Work instructions —
According to the article about the Saturday show at The Kosmos, which instrument does Bud Melvin of Knife City play?

It'll Never Fly in Peoria: Kosmos Hosts Peculiar Pretzelmen on Eva Ave. in Knife City10:26 AM
Flier by Mark Beyer
by Samantha Anne Scott
On Saturday evening, don vestigial or revamped vaudeville duds and drive your bourbon-powered space shuttle over to The Kosmos (1715 Fifth NW) for a very special evening with El Lay's The Peculiar Pretzelmen and locals Knife City and Eva Ave. & Carlosaur.
Saturday evening's showcase, presented by local art hustlers and carny barkers Caterwaul, Cinik, and Stranger Factory and featuring El Lay old timey/good time quartet The Peculiar Pretzelmen, ABQ honky-tonk supergroup Knife City and local doom salon darlings Eva Ave. and Carlosaur, promises a diverse yet interconnected soundscape. "I'm really stoked to see The Kosmos being an active venue for underground, marginalized music again. It's so nice to witness performances within all that space underneath the vaulted ceiling. And I think all of the sets are gonna blend really well together too. If you're into Tom Waits, David Allan Coe, Bob Log III, gypsy rock/steampunk, street buskers, carny music, and generally have a twisted sense of humor, you're gonna love this," said Caterwaul.
On first listen to recordings of self-described "barn-burning gospel revival[ists] and punk rockers" The Peculiar Pretzelmen, it's difficult not to draw the Tom Waits comparison, but a deeper listen reveals craftsmanship and inspiration that a "sounds like" comparison does little justice. Dark literary leitmotifs, references to ragtime, and heavy winks of blues-inflected Americana combine with jangly, "old man's work bench" percussion and eldritch strains of banjo, mandocello, and ukulele and plumes of baritone sax to create a sound and aesthetic that remains firmly rooted in the '30s without sounding antiquated or anachronistic.
Cinik became a fan of The Peculiar Pretzelmen after seeing them perform with his friend Zoe Boekbinder several years ago. "I saw them three times on that tour and have been hooked ever since... I'm a firm believer that music this good should be shared and, because of that, I'm willing to do a lot to help the fantastic sounds of The Peculiar Pretzelmen take over our desert air," said Cinik.
ABQ honky-tonk supergroup Knife City genuinely fits this superlative genre description, comprised, as it is, of local music luminaries: Bud Melvin (The Grave of Nobody's Darling, Phantom Lake, Lionhead Bunny); Pat Day (Fando, Tenderizor); Steve Hammond (Leeches of Lore, Tenderizor); Nick Angelo; and Kris Kerby (Sabertooth Cavity, Tenderizor). Pedal steel guitarist Bud Melvin notes that this supergroup ain't about an ironic rendering of honky-tonk. "We play about half covers and half originals. It's pretty much straight up honky-tonk and is just done out of a love for that style of music," said Melvin. Lead guitarist and vocalist Steve Hammond echoed this sentiment. "It's just good old rowdy, tear in your beer honky-tonk! I've always enjoyed playing old school country music and have been in a couple honky-tonk bands in the past. No 'alt' prefix needed for this shit. Straight up," said Hammond.

Dataset content —
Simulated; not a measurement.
{"formula": "C14H14CdCl2N2O4", "space_group": "P-1", "property": "refractive index and optical absorption", "method": {"name": "r²SCAN+rVV10 by independent particles, moved to HSE06's gap, without excitons, local fields, phonons or spin–orbit coupling", "program": "dft", "known_error": "In our tests on 54 crystals with direct gaps over 1.2 eV, it missed the refractive index measured below the gap by 3% on average, while Abbe numbers were about a quarter too high, and absorption near the edge was often only half the measured."}, "notes": ["Local fields would lower the index and the absorption most for light polarised perpendicular to its chains.", "The onsets share the error of HSE06's gap. In our tests on 150 semiconductors to which it gave 1 to 4 eV, HSE06 missed the measured gap by 0.3 eV on average, and was up to about 1 eV too narrow in ionic ones.", "Coordinates of k are in the reciprocal axes of the conventional cell.", "The remaining notes are on the crystal's structure and ground state.", "The gap in r²SCAN+rVV10 is typically 20 to 30% too narrow, by our tests."], "structure": {"cell": {"a": 6.294, "b": 7.398, "c": 17.153, "alpha": 96.33, "beta": 97.12, "gamma": 103.91}, "sites": [["N", "2i", 0.1372, 0.3239, 0.4124], ["N", "2i", 0.2991, 0.8787, 0.3308], ["H", "2i", -0.0253, 0.305, 0.4189], ["H", "2i", 0.074, 0.5292, 0.8344], ["H", "2i", -0.0057, 0.9261, 0.2172], ["H", "2i", 0.0699, 0.0626, 0.0944], ["H", "2i", 0.1577, 0.6358, 0.7062], ["H", "2i", 0.1583, 0.7717, 0.322], ["H", "2i", 0.2287, 0.4186, 0.4595], ["H", "2i", 0.2321, 0.6585, 0.0274], ["H", "2i", 0.238, 0.8839, 0.839], ["H", "2i", 0.3112, 1.0135, 0.7138], ["H", "2i", 0.3758, 0.2837, 0.9597], ["H", "2i", 0.4275, 0.828, 0.3529], ["H", "2i", 0.3833, 0.4586, 0.756], ["H", "2i", 0.4662, 0.5676, 0.6283], ["Cd", "2i", 0.238, 0.0499, 0.4472], ["C", "2i", 0.0118, 0.4023, 0.2823], ["C", "2i", 0.0585, 0.4618, 0.2108], ["C", "2i", 0.1633, 0.9727, 0.2056], ["C", "2i", 0.1825, 0.3894, 0.3399], ["C", "2i", 0.2051, 0.0474, 0.1368], ["C", "2i", 0.2775, 0.5101, 0.1969], ["C", "2i", 0.3385, 0.9529, 0.2597], ["C", "2i", 0.3385, 0.5781, 0.1228], ["C", "2i", 0.4045, 0.9232, 0.8252], ["C", "2i", 0.4016, 0.4398, 0.3262], ["C", "2i", 0.4226, 0.1009, 0.1211], ["C", "2i", 0.4448, 0.9944, 0.7559], ["C", "2i", 0.4475, 0.4995, 0.2553], ["C", "2i", 0.4812, 0.1875, 0.0508], ["O", "2i", 0.1735, 0.599, 0.0735], ["O", "2i", 0.3156, 0.2171, 0.0038], ["O", "2i", 0.3246, 0.7699, 0.9611], ["O", "2i", 0.4671, 0.3875, 0.8893], ["Cl", "2i", 0.1626, 0.172, 0.5891], ["Cl", "2i", 0.3498, 0.7611, 0.515]], "relaxed_in": "r²SCAN+rVV10", "starting_structure": "a measured one from the Crystallography Open Database"}, "values": {"refractive_index_at_long_wavelengths": 1.8, "electronic_permittivity": 3.25, "refractive_index_at_589_nm": 1.86, "refractive_index_at_589_nm_by_polarisation": {"at 27° from b": 1.59, "at 21° from a": 1.89, "at 25° from c": 2.07}, "birefringence_at_long_wavelengths": 0.414, "birefringence_at_589_nm": 0.485, "abbe_number": 20, "onset_of_direct_absorption_at_1_per_μm_eV": 4.08, "onset_above_band_gap_eV": 0.21, "onset_of_direct_absorption_at_10_per_μm_eV": 4.2, "direct_absorption_at_589_nm_per_μm": 0, "efficiency_of_an_ideal_solar_cell_0.5_μm_thick_by_direct_absorption_percent": 0.0}, "ground_state": {"method": "r²SCAN+rVV10", "program": "dft", "energy_above_hull_meV_per_atom": 154, "magnetic_order": "none"}, "notes_on_the_results": {"notes": ["Every transition is moved up by 0.75 eV, which makes the least direct gap 4.05 eV, as in HSE06. The band gap in HSE06 is 3.87 eV, and without phonons nothing is absorbed between the two.", "The transition across r²SCAN+rVV10's least direct gap, at a point near k = (0.07, −0.37, 0.2), is forbidden or nearly so: its Kane energy 2|p|²/m is under 0.01 eV. The first transition at that point whose mean Kane energy is 1 eV or more lies 0.42 eV higher.", "Some polarisation reaches 1 per μm at 4.06 eV, and at 4.66 eV all of them do, a spread of 0.59 eV. The first polarisation lies at 41° from c and the last at 42° from a, 82° apart.", "Up to 11 eV, the mean ε₂, smoothed by 0.1 eV, has peaks of 2.9 at 4.8 eV, 3.8 at 5.5 eV, 2.3 at 6.3 eV and 2.0 at 8.9 eV."]}, "run_times": {"this_property": ["HSE06 single point with band energies (74 atoms, 9 k-points, bands at 8 k-points): 37 s on 32 vCPUs (AMD EPYC).", "r²SCAN+rVV10 single point with independent-particle optics (74 atoms, 30 k-points, 320 bands, k·p interpolation between the k-points): 82 s on 16 vCPUs (AMD EPYC).", "r²SCAN+rVV10 single point with independent-particle optics (74 atoms, 30 k-points, 1 k-point for the optics, 104 empty bands): 56 s on 16 vCPUs (AMD EPYC).", "Together these used 57 vCPU-minutes."]}}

Answer section —
Pedal steel guitar